As far as the language goes, we covered:

  • Data types (e.g. integers, floats, strings)
  • Assignation of data values to variables
  • How Python stores and manipulates those variable values in memory
  • Defining and calling functions
  • The “list” data structure (called “array” in other languages)
  • And the use of “Definite Loops” (loops that iterate through a list a fixed number of times)

We didn’t get to what Rachel called “Decision Structures” due to time — (decision structures manifesting as if/else if/else constructions that evaluate inputs and run different code based on the value of said inputs).  

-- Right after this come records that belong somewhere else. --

compound; space group; method; result
Cs3AgSi4 (cesium silver silicide); Pmmn; r²SCAN; "first-neighbor distance r(Si–Si) 2.39 angstrom; Ag–Si nearest-neighbor distance 2.58 angstrom; Cs–Ag nearest-neighbor distance 3.61 angstrom"
Pd2As2O7; C2/c; r²SCAN; "As–O nearest-neighbor distance 1.66 angstrom; Pd–O nearest-neighbor distance 2.00 angstrom"
Sr2HfIrO6 (strontium hafnium iridium oxide); Fm-3m; r²SCAN; "Ir–O nearest-neighbor distance 1.98 angstrom; Hf–O nearest-neighbor distance 2.04 angstrom; Sr–O nearest-neighbor distance 2.85 angstrom"
intermetallic TmRhSn; P-62m; r²SCAN; "Rh–Sn nearest-neighbor distance 2.73 angstrom; Tm–Rh nearest-neighbor distance 2.95 angstrom"
CaInGaF6 (calcium indium gallium fluoride); P312; r²SCAN; "Ga–F nearest-neighbor distance 1.90 angstrom; Ca–F nearest-neighbor distance 2.26 angstrom; In–F nearest-neighbor distance 2.76 angstrom"
C8H18I4Si2; P-1; r2SCAN+rVV10; "C–H nearest-neighbor distance 1.09 angstrom; first-neighbor distance r(C–C) 1.53 angstrom; Si–C nearest-neighbor distance 1.91 angstrom; Si–I nearest-neighbor distance 2.47 angstrom"
intermetallic HfNbMo; Amm2; r²SCAN; "first-neighbor distance r(Mo–Mo) 2.63 angstrom; Nb–Mo nearest-neighbor distance 2.65 angstrom; Hf–Mo nearest-neighbor distance 3.09 angstrom; Hf–Nb nearest-neighbor distance 3.14 angstrom"
C6H10CdCl4N2; P21/c; r2SCAN+rVV10; "N–H nearest-neighbor distance 1.04 angstrom; H–C nearest-neighbor distance 1.08 angstrom; first-neighbor distance r(C–C) 1.39 angstrom; H–Cl nearest-neighbor distance 2.14 angstrom; Cd–Cl nearest-neighbor distance 2.55 angstrom"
{"compound": "Na4Y3CrS8", "space_group": "R-3m", "method": "r²SCAN", "net magnetic moment μ [μ_B/atom]": 0.0}
{"compound": "triclinic CeHf7O16", "space_group": "No. 2", "method": "r2SCAN shifted to the HSE06 gap", "direct-transition absorption onset at α = 1 × 10⁴ cm⁻¹ [eV]": 4.00, "calculated E_onset − E_g [eV]": 0.17, "direct-transition absorption onset at α = 10 × 10⁴ cm⁻¹ [eV]": 4.45, "direct-transition absorption coefficient α(589 nm) [per μm]": 0.00, "limiting efficiency of a 0.5-micrometre-thick solar cell based on the direct absorption spectrum [%]": 0.0}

First-principles data

The (1 1 0) facet of Li2MgSnSe4 [No. 39] was studied in r2SCAN+rVV10, where its E_surf equals 0.57 J m⁻².
The (1 0 9) facet of Ni2Pd4Pt3 [No. 107] was studied in DFT (r2SCAN), where its E_surf equals 1.68 J m⁻².
Within DFT (r2SCAN), the (0001) facet of PtW2N3 [No. 187] is found to have an E_surf of 2.56 J m⁻².
The (1 1 1) facet of Fe15Rh8B6 [No. 225] was studied in DFT (r2SCAN), where its E_surf equals 2.24 J m⁻².
Within r2SCAN+rVV10, the (11-20) facet of Zn26SnTe27 [No. 156] is found to have an E_surf of 0.39 J m⁻².
Within r2SCAN+rVV10, the (111) surface of Hg10GeTcSe4S8 [P1] is found to have an E_surf of 0.30 J m⁻².
The (10-11) facet of Cr3Nb9S16 [No. 174] was studied in DFT (r2SCAN), where its E_surf equals 0.80 J m⁻².
Within DFT (r2SCAN), the (0 1 0) facet of Tb2TeS2 [No. 71] is found to have an E_surf of 0.44 J m⁻².
Within DFT (r2SCAN), the (001) surface of MoB [Pnma] is found to have an E_surf of 3.12 J m⁻².
The (20-1) surface of La3Pd4Zn7 [C2/m] was studied in DFT (r2SCAN), where its E_surf equals 1.01 J m⁻².
Within DFT (r2SCAN), the (2 0 1) facet of ordered Ba0.75Sr2.25BiI1.5Br1.5 [No. 123] is found to have an E_surf of 0.29 J m⁻².
Within DFT (r2SCAN), the (2 2 1) facet of Cd3GeTe4 [No. 215] (remark: may be polar) is found to have an E_surf of 0.28 J m⁻².
Within r2SCAN+U, the (111) surface of NiNb2O6 [Pbcn] is found to have an E_surf of 1.17 J m⁻².
Within DFT (r2SCAN), the (1 -3 2) facet of Sc13Ru7IrPt6Si [No. 1] is found to have an E_surf of 1.90 J m⁻².
The (1 1 1) facet of ordered TlCd1.5Zn0.5O5B [No. 55] was studied in DFT (r2SCAN), where its E_surf equals 0.82 J m⁻².
The (10-10) surface of ReCo [P-6m2] was studied in DFT (r2SCAN), where its E_surf equals 2.89 J m⁻².
The (031) surface of Hf3GeSi5 [F222] was studied in DFT (r2SCAN), where its E_surf equals 1.73 J m⁻².
Within r2SCAN+rVV10, the (3 3 1) facet of Ru2ZnSn [No. 225] is found to have an E_surf of 2.18 J m⁻².
Within DFT (r2SCAN), the (11-21) facet of Hf2Mo3N6 [No. 193] is found to have an E_surf of 1.74 J m⁻².
Within r2SCAN+U, the (1 0 0) facet of K2Ni2Si2O7 [No. 12] is found to have an E_surf of 0.49 J m⁻².
Within DFT (r2SCAN), the (11-22) surface of Mn2C [P-31m] is found to have an E_surf of 1.90 J m⁻².
The (3 0 1) facet of MoZn3In8Sn4Sb15Se [No. 8] was studied in r2SCAN+rVV10, where its E_surf equals 0.56 J m⁻².
Within DFT (r2SCAN), the (0 0 1) facet of orthorhombic CaSnO3 is found to have an E_surf of 1.39 J m⁻².
Within DFT (r2SCAN), the (10-10) facet of Pd3AgSn4 [No. 194] is found to have an E_surf of 0.92 J m⁻².
The (10-12) facet of Rb2Hf3Te7 [No. 176] was studied in r2SCAN+rVV10 (remark: perhaps lowered by a distortion), where its E_surf equals 0.40 J m⁻².
The (01-13) surface of Ga2SiS2 [P-3m1] was studied in r2SCAN+D4, where its E_surf equals 0.97 J m⁻².
The (1 1 0) facet of Lu2Mg2Ga2HfGeO12 [No. 73] was studied in DFT (r2SCAN) (remark: may be polar), where its E_surf equals 1.73 J m⁻².
Within DFT (r2SCAN), the (2 1 1) facet of TaW2Mo [No. 225] is found to have an E_surf of 3.51 J m⁻².
Within DFT (r2SCAN), the (1 0 3) facet of ScTi5N3 [No. 74] is found to have an E_surf of 2.03 J m⁻².
The (10-11) facet of YO [No. 166] was studied in r2SCAN+rVV10, where its E_surf equals 1.25 J m⁻².
The (210) surface of NiGeTe [P213] (no spin) was studied in DFT (r2SCAN), where its E_surf equals 0.65 J m⁻².
The (1 0 2) facet of AcWO4Cl [No. 14] was studied in DFT (r2SCAN) (remark: perhaps lowered by a distortion), where its E_surf equals 0.47 J m⁻².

All of this stuff, including the decision structures lesson, you can see up on Rachel’s GitHub page for the Workshop here: https://github.com/rachelrakov/df_code/blob/master/Intro_to_Python_Programming_py3.6.ipynb

One of my favorite parts of the workshop, however, was being introduced to Jupyter Notebook (http://jupyter.org/) which Rachel used as the presentation mechanism.  You can see its output on the GitHub page. It seems like an amazing tool for teaching (particularly code), because you can include instructional text alongside code blocks that actually run in the notebook.  Pablo mentioned that Jupyter Notebook also works with an assortment of visualization packages. So, while I went in to get some Python information, I came out with a new pedagogical tool to explore!

Final thoughts:

As has been mentioned, I’ve done a lot of programming in the past, just not with Python.  If this is true of you as well, I would not recommend the workshop — you are not the intended audience.  However, if you want to get started programming in general, and/or with Python in particular, I think it’s great.  Not only will you get the initial nudge everyone needs, but you’ll meet some great Digital Fellows who can be resources for you in the future.  I recommend you ask them where to go next to start using Python productively in your work.

Edit: one final thing, don’t forget that Patrick Smyth, our fearless advisor, is highly proficient and experienced in using Python; he is a tremendous resource both for getting started and hacking on the code you’re working on.